Participation: Blogs, Anime and 'Real Life'
The other day, I received an email with the comment:
I would like to see more people spend LESS time on computers and mix more f2f and develop better human interaction skills and become more conscious and concerned about his/her fellow man.
Often, these sort of comments rub me the wrong way. They often promote an image of bloggers and others that spend a lot of time online as a pasty white thirty year old overweight male living in his parents basement and eating nothing but Doritos, or an angst ridden teenage girl who hates everything. Such a stereotypes are inaccurate and don’t really help the discussion of the role of technology in our lives.
Yet I don’t think this is what my friend had in mind and stepping away from a knee jerk reaction to her comment, I think it actually points to an important strength of online media that we need to encourage more of.
Traditional media does not encourage participation. Yes, newspapers allow letters to the editors, but often have very strict limits on how long the letter can be and the number of letters from an individual that they will print over a period of time. Other forms of media are even more restrictive.
Yet with blogs, anyone can easily set one up. The better blogs allow for people to add their own comments. As media changes, we will hopefully see even more participation.
This weekend, I will be participating in Media in Transition 5 up at MIT. It has the tagline, “creativity, ownership and collaboration in the digital age”. I will be participating in a panel, Mousepads, Shoe Leather, and Hope: Lessons from the Dean Campaign for the Future of Internet Politics, and the discussion will be very much about efforts to use the Internet to increase participation.

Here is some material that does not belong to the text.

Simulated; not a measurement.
{"formula": "Sc5Si2S2", "space_group": "Cmce", "property": "orbital make-up of the electronic states", "method": {"name": "r²SCAN, with Löwdin's projections of the states", "program": "our DFT code", "known_error": "In our tests on 61 crystals, our DFT code and VASP agreed within 0.05 eV on a centre and 1 point on a share nine times in ten, but another choice of orbitals often changes a share by 10 to 60% of itself, and typically moves a centre by 0.1 eV, or by 0.3 for an early metal's d and 0.7 for a metal's p."}, "notes": ["Our DFT code projects the states on free atoms' orbitals, made orthogonal by Löwdin's method, and our own script averages over energy, so counts and shares are approximate.", "A shell's centre is the mean energy of the middle 80% of its filled states, over all its element's atoms, and its marks are the means around their 10% and 90% points. Its count includes its share of the bonds, so a formally empty shell has one too.", "Energies are from the Fermi level, and states are counted down to −17 eV. A shell may have gaps between its marks, so its centre is a mean and needn't be a level. Weight in a distant band can pull a mark far out, and the centre too.", "Densities of states are of both spins, and are converged to about 5%, except beside narrow peaks and in dips. Those at the Fermi level are averaged over about 0.1 eV, so beside a steep edge they take in its tail.", "The rest of the states lies in shells that aren't named, such as most elements' outer s, or in no orbital, as between the atoms. Most metals' empty p shells aren't projected on, so their neighbours' counts and shares take in part of that weight.", "The d shell of Sc is wide enough to take in part of the neighbours' states, so its weight in the filled states and at the Fermi level can be too high."], "caution": "The crystal's structure or ground state is in some doubt; see the notes after the results.", "values": {"filled_shells": {"Sc 3d": {"electrons_per_atom": 2.0, "centre_eV": -2.28, "lower_mark_eV": -6.9, "upper_mark_eV": -0.2}, "Si 3p": {"electrons_per_atom": 3.3, "centre_eV": -2.94, "lower_mark_eV": -5.8, "upper_mark_eV": -1.6}, "S 3p": {"electrons_per_atom": 4.8, "centre_eV": -5.29, "lower_mark_eV": -6.3, "upper_mark_eV": -4.0}}, "states_at_the_fermi_level_per_eV_per_atom": 0.66, "mean_states_per_eV_per_atom_in_ranges_from_the_fermi_level": {"−1.5 to 0 eV": 0.37, "−0.3 to 0 eV": 0.67, "0 to 0.3 eV": 0.59, "0 to 1.5 eV": 0.69}, "shares_at_the_fermi_level_percent": {"Sc 3d": 86, "Si 3p": 3, "S 3p": 1, "the rest": 9}, "states_at_the_fermi_level_per_eV_per_atom_of_its_element": {"Sc 3d": 1.02, "Si 3p": 0.096, "S 3p": 0.04}}, "structure": {"cell": {"a": 13.319, "b": 6.986, "c": 7.009}, "sites": [["Sc", "4a", 0, 0, 0], ["Sc", "16g", 0.1375, 0.1684, 0.335], ["Si", "8f", 0, 0.1263, 0.6255], ["S", "8d", 0.2009, 0, 0]], "relaxed_in": "r²SCAN", "starting_structure": "a calculated one from the Alexandria database"}, "ground_state": {"method": "r²SCAN", "program": "our DFT code", "energy_above_hull_meV_per_atom": 78, "magnetic_order": "ferromagnetic"}, "notes_on_the_results": {"notes": ["Within 1.5 eV of the Fermi level the density of states, per eV and atom and averaged over about 0.1 eV, is highest (0.86) at +1.30 eV. Unaveraged, it is under 0.002, as in a gap or a very light band, from about −1.48 to −1.03 eV.", "The remaining notes are on the crystal's structure and ground state.", "DFT often gives a metal weak moments that the real one lacks, so this one's may not be real."]}, "run_times": {"this_property": ["Our DFT code, r²SCAN single point with density of states (18 atoms, 180 k-points, 1,210-point k-mesh for the density of states, spin-polarised): 2.0 min on 16 vCPUs (AMD EPYC)."]}}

As I read through the program, another paper caught my eye. Anime Pleasure as a Playground of Sexuality, Power, and Resistance,
Further, these evasive and transgressive pleasures empower anime otaku to go beyond image consumption, actively and constantly changing, manipulating, and subverting anime images in their practices, such as creating amateur manga, peer-to-peer networks and websites, and participating anime convention and cosplay (costume-role-play). Anime otaku’s pleasurable practices demonstrate de-assurance of their supposed identity and engender an imperceptible but playful politics that strays from social structures in which they reside. To that end, this paper suggests that anime pleasures offer a chance to develop not an escape from ideological constructions, but new ways of creative production and of resistance to the regulatory power in the practitioners’ own favor.
My eldest daughter just got back from an anime convention so we had a fascinating discussion which supported the author’s contention. It seems as if, when done well, people spending time on computers, whether it be blogging, role playing, or “changing, manipulating, and subverting anime images” can actually help people “develop better human interaction skills and become more conscious and concerned about his/her fellow man”. These skills and consciousness just may bring about “new ways of creative production and of resistance to the regulatory power” and I look forward to discussing this face to face with the author in Boston.
Blogs and Commenting
Submitted by notesbecomethee on Tue, 04/24/2007 - 23:51. span>"Yet with blogs, anyone can easily set one up. The better blogs allow for people to add their own comments. As media changes, we will hopefully see even more participation."
I love the ability blogs provide for anyone to post their ideas about various topics and get some real discussion going online. It is a way to expand one's perspective and can provide opportunities to engage in some really interesting dialogue. I hope to encourage more reader participation and interaction on my blog and salute others who do the same (and are often more successful than I am). Thanks for posting this insightful entry.